Data Processing with Azure

Overview

This Azure training course is designed to equip students with the knowledge need to process, store and analyze data for making informed business decisions. Through this Azure course, the student will understand what big data is along with the importance of big data analytics, which will improve the students mathematical and programming skills. Students will learn the most effective method of using essential analytical tools such as Python, R, and Apache Spark.

Syllabus

Introduction

This Azure training course is designed to equip the students with the knowledge need to process, store and analyze data for making informed business decisions. Through this Azure course, the student will understand what big data is along with the importance of big data analytics, which will improve the students mathematical and programming skills. Students will learn the most effective method of using essential analytical tools such as R, and Apache Spark.
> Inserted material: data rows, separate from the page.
compound & space group & method & result \\
\hline
YZr2NiCu2Al3 & #38 & DFT-r2SCAN & nearest-neighbour Cu–Al distance 2.49 Å; nearest-neighbour Ni–Al distance 2.50 Å; nearest-neighbour Zr–Ni distance 2.66 Å; nearest-neighbour Y–Ni distance 2.81 Å \\
CsMgCl3·6H2O & #15 & DFT-r2SCAN & nearest-neighbour O–H distance 0.97 Å; nearest-neighbour Mg–O distance 2.06 Å; nearest-neighbour H–Cl distance 2.19 Å; nearest-neighbour Cs–Cl distance 3.37 Å \\
Fe2NiSi & #216 & DFT-r2SCAN & Fe–Fe nearest-neighbor distance 2.44 Å; nearest-neighbour Fe–Ni distance 2.44 Å; nearest-neighbour Fe–Si distance 2.44 Å \\
ZrCoGe2 & #129 & DFT-r2SCAN & nearest-neighbour Co–Ge distance 2.36 Å; Ge–Ge nearest-neighbor distance 2.68 Å; nearest-neighbour Zr–Ge distance 2.83 Å \\
Ti6ZnSn & #200 & DFT-r2SCAN & Ti–Ti nearest-neighbor distance 2.51 Å; nearest-neighbour Ti–Zn distance 2.86 Å; nearest-neighbour Ti–Sn distance 2.89 Å \\
LiSrBiS3 & #11 & DFT-r2SCAN & nearest-neighbour Li–S distance 2.39 Å; nearest-neighbour Bi–S distance 2.80 Å; nearest-neighbour Sr–S distance 3.04 Å \\
Ba4PI3 & #65 & r²SCAN+rVV10 & nearest-neighbour Ba–P distance 3.15 Å; nearest-neighbour Ba–I distance 3.45 Å \\
MgMnB4 & #65 & DFT-r2SCAN & B–B nearest-neighbor distance 1.71 Å; nearest-neighbour Mn–B distance 2.16 Å; nearest-neighbour Mg–B distance 2.50 Å \\
MgRuAs & #62 & DFT-r2SCAN & nearest-neighbour Ru–As distance 2.43 Å; nearest-neighbour Mg–As distance 2.79 Å \\
PmTmCl3 & #12 & r²SCAN+rVV10 & nearest-neighbour Tm–Cl distance 2.70 Å; nearest-neighbour Pm–Cl distance 2.75 Å \\
VMnFe6 & #200 & DFT-r2SCAN & Fe–Fe nearest-neighbor distance 2.30 Å; nearest-neighbour Mn–Fe distance 2.57 Å; nearest-neighbour V–Fe distance 2.58 Å \\
Mg3Rh4Bi & R-3m & DFT-r2SCAN & nearest-neighbour Mg–Rh distance 2.63 Å; nearest-neighbour Rh–Bi distance 2.71 Å \\
Nb2V2CoNi & #38 & DFT-r2SCAN & nearest-neighbour V–Co distance 2.33 Å; Ni–Ni nearest-neighbor distance 2.40 Å; V–V nearest-neighbor distance 2.40 Å; nearest-neighbour Nb–Ni distance 2.74 Å \\
BaAs & #71 & r²SCAN+rVV10 & As–As nearest-neighbor distance 2.47 Å; nearest-neighbour Ba–As distance 3.32 Å \\
MgHf3Fe8 & #160 & DFT-r2SCAN & Fe–Fe nearest-neighbor distance 2.46 Å; nearest-neighbour Hf–Fe distance 2.87 Å; nearest-neighbour Mg–Fe distance 2.89 Å \\
Cs3LaP2S8 & #4 & r²SCAN+rVV10 & nearest-neighbour P–S distance 2.01 Å; nearest-neighbour La–S distance 2.93 Å; nearest-neighbour Cs–S distance 3.44 Å \\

Section 1 - Batch Processing with Databricks and Data Factory on Azure

One of the primary benefits of Azure Databricks is its ability to integrate with many other data environments to pull data through an ETL or ELT process. In module course, we examine each of the E, L, and T to learn how Azure Databricks can help ease us into a cloud solution.

Section 2 - Creating Pipelines and Activities

Processing big data in real-time is now an operational necessity for many businesses. Azure Stream Analytics is Microsoft’s serverless real-time analytics offering for complex event processing. In this section we examine how customers unlock valuable insights and gain competitive advantage by harnessing the power of big data.
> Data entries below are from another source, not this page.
First-principles data

formula  space group  system  functional  result  experiment
WRu3  P63/mmc  -  r2SCAN  cell volume per atom 14 Å³ per atom  -
Ba4PIBr4  Cm  -  PBEsol  cell volume per atom 40 Å³ per atom  -
potassium platinum phosphide (K2PtP2)  Cmcm  -  B1WC  theoretical bandgap 1.7 eV  -
CdIn4Bi4S  R3m  -  r2SCAN  density ρ 6.640 g cm⁻³; mean distance to the closest neighbouring atom 2.806 Å; unit cell dimension a 4.692 Å; unit cell dimension c 56.65 Å; average of the 4 shortest interatomic distances from the Bi site 2.897 Å  -
As3Cd3S2Sc3Se  Cm  -  evGW@r²SCAN  theoretical bandgap 2.5 eV  -
NaCl-type TeZn  -  -  PET-OMAD-S (machine-learned potential)  cell volume per atom 23 Å³ per atom  TeZn (F-43m): volume = 28.22 Å³/atom (diffraction)
BeOsPb intermetallic  I4mm  -  MACE-MPA-0 (machine-learned potential)  arithmetic mean of the Voigt and Reuss shear moduli 51.02 GPa; Young's modulus E in the Hill approximation 132.2 GPa; elastic modulus C11 229.2 GPa; elastic modulus C12 97.17 GPa; elastic modulus C13 48.94 GPa; elastic modulus C33 156.5 GPa  -
ordered ZrTa0.5Nb0.5Ge  Immm  (001) in-plane biaxial strain of +1.5%  PBEsol  DOS within ~0.2 eV of E_F 0.494 states/eV per atom; E(ε) − E(0) 8.468 meV atom⁻¹; mean biaxial stress (tension positive) 4.716 GPa  -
Computed values

Within BEEF-vdW, the (11-20) surface of Rh3Cu [R-3m] (4.0 Å film) (remark: doubtful: it includes the strain energy of another functional's geometry) is found to have a surface energy of 2.14 J/m2.
The (0001) surface of Ag2Pt7 [P-31m] (film 20.7 angstroms in thickness) was studied in SCAN+rVV10 (remark: doubtful: it includes the strain energy of another functional's geometry), where its surface energy equals 1.70 J/m2.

Section 3 - Link Services and Datasets

A data factory can have one or more pipelines. A pipeline is a logical grouping of activities that together perform a task. The activities in a pipeline define actions to perform on your data. Before you create a dataset, you must create a linked service to link your data store to the data factory. This section deals with linked services and data sets within Azure Blob Storage.

Section 4 - Schedules and Triggers

Azure Data Factory is a fully managed, cloud-based data orchestration service that enables data movement and transformation. In this section, we explore scheduling triggers for Azure Data Factory to automate your pipeline execution.

Section 5 - Selecting Windowing Functions

In time-streaming scenarios, performing operations on the data contained in temporal windows is a common pattern. Stream Analytics has native support for windowing functions, enabling developers to author complex stream processing jobs with minimal effort. In this section, we study windowing functions related to in-stream analytics.

Section 6 - Configuring Input and Output for Streaming Data Solutions

This section teaches how to analyze phone call data using Azure Stream Analytics. The phone call data, generated by a client application, contains some fraudulent calls, which will be filtered by the Stream Analytics job.

Section 7 - ELT versus ETL in Polybase

Traditional SMP data warehouses use an Extract, Transform and Load (ETL) process for loading data. Azure SQL Data Warehouse is a massively parallel processing (MPP) architecture that takes advantage of the scalability and flexibility of compute and storage resources. Utilizing an Extract, Load, and Transform (ELT) process can take advantage of MPP and eliminate resources needed to transform the data prior to loading.